We are maintaining solutions for monitoring validators’ uptime to keep track if any validators is missing blocks, jailed or tombstoned, on the following chains
We are using our own servers to host our validators at, as it gives us more control over our infra. Our servers are built specifically for our own needs, we don’t use enterprise solutions, preferring to build the servers ourselves. On all our servers, we use SSD and sometimes NVME drives to ensure the top performance. For public nodes, we are usually using a cloud-based solutions or dedicated servers using multiple hosting providers
We are using Mikrotik routers to maintain a safe and stable setup. Some of our servers are exposed ourside, while some are kept in the local network only, to prevent unauthorized access.

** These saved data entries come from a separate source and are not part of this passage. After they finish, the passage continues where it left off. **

Simulation summary

Compound  Space group  Case  Functional  Calculated band gap [eV]
Al1 P1 S4  I-4, No. 82  -  MN12-SX  3.70
TiSi3C4  P-4m2  -  HSE06  1.91
RbSe  Immm  on the lattice of KSe  GW (G0W0 from PBEsol)  3.04
TaPt5  P2/m  -  MS0  0.00
Hg4SSe2Te  Cmmm  on the lattice of Eu4SSe2Te  LDA  0.00
O6 Sn1 Te1 Zn1  P312, No. 149  on the lattice of CdSnTeO6  HSE06  2.83
ordered Ge0.25Si0.75  P-6m2, No. 187  on the lattice of SnSi3  LDA  0.33
V2In  I4/mmm  -3% biaxial strain in the (001) plane, other dimensions held  N12  0.00
Hg3 Pb1 Se2 Te2  Cm, No. 8  -  PBEsol0  1.36
Cd3Se2Te  Pmm2  on the lattice of Hg3Se2Te  HSE06  1.30
As5 B1 Ga4  R3m, No. 160  -1% uniaxial strain along [11-20]  r2SCAN  0.19
Al3 Ba1 Mg1  I-4m2, No. 119  -1% uniaxial strain along [100]  HSE06  0.00
B1 In3 N3 P1  P3m1, No. 156  -1% biaxial strain in the (11-20) plane  optB88-vdW  0.00
B3 Ga1 O12 Sc4  P-1, No. 2  -  DD-RSH-CAM  6.74
NaLaRuH6  F-43m  -  HISS  4.35
Hf1 Nb1 Ni1 Si3  Amm2, No. 38  -  HSE06  0.00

We are using Prometheus as a time-series DB to collect and store the data on our validators. Grafana is used to visualise the metrics collected and stored in Prometheus in a fancy view. We have our own set of dashboards to have a quick overview of everything that we need to know. Additionally, we use Alertmanager to get notified about anything that doesn’t work as expected. We have a lot of alerting rules to be triggered in case something may be wrong. Lastly, if something goes wrong, depending on a severity, Alertmanager notifies us about that via either Telegram (if that’s something not really urgent) or PagerDuty (which will send us push notifications and calls unless it’s fixes).
In our infrastructure we are using multiple centralised logging solutions to collect data from any server we have to be stored there. Namely, we are using Elastic Stack (ElasticSearch + Kibana + Logstash + Filebeat + Auditbeat), for a more complex overview and aggregation, and Loki, a more simple approach that also allows us to correlate validators metrics and logs.
We are doing our best to ensure the best security possible. Our firewalls prevent us from any person getting access to our servers. Our servers follow the best security practices. Moreover, we are using hardware security modules (namely, YubiHSM 2) to ensure nobody can steal our keys even if they somehow get access to our servers, and cold wallets (namely, Ledger), to ensure no website or a person can steal our mnemonics.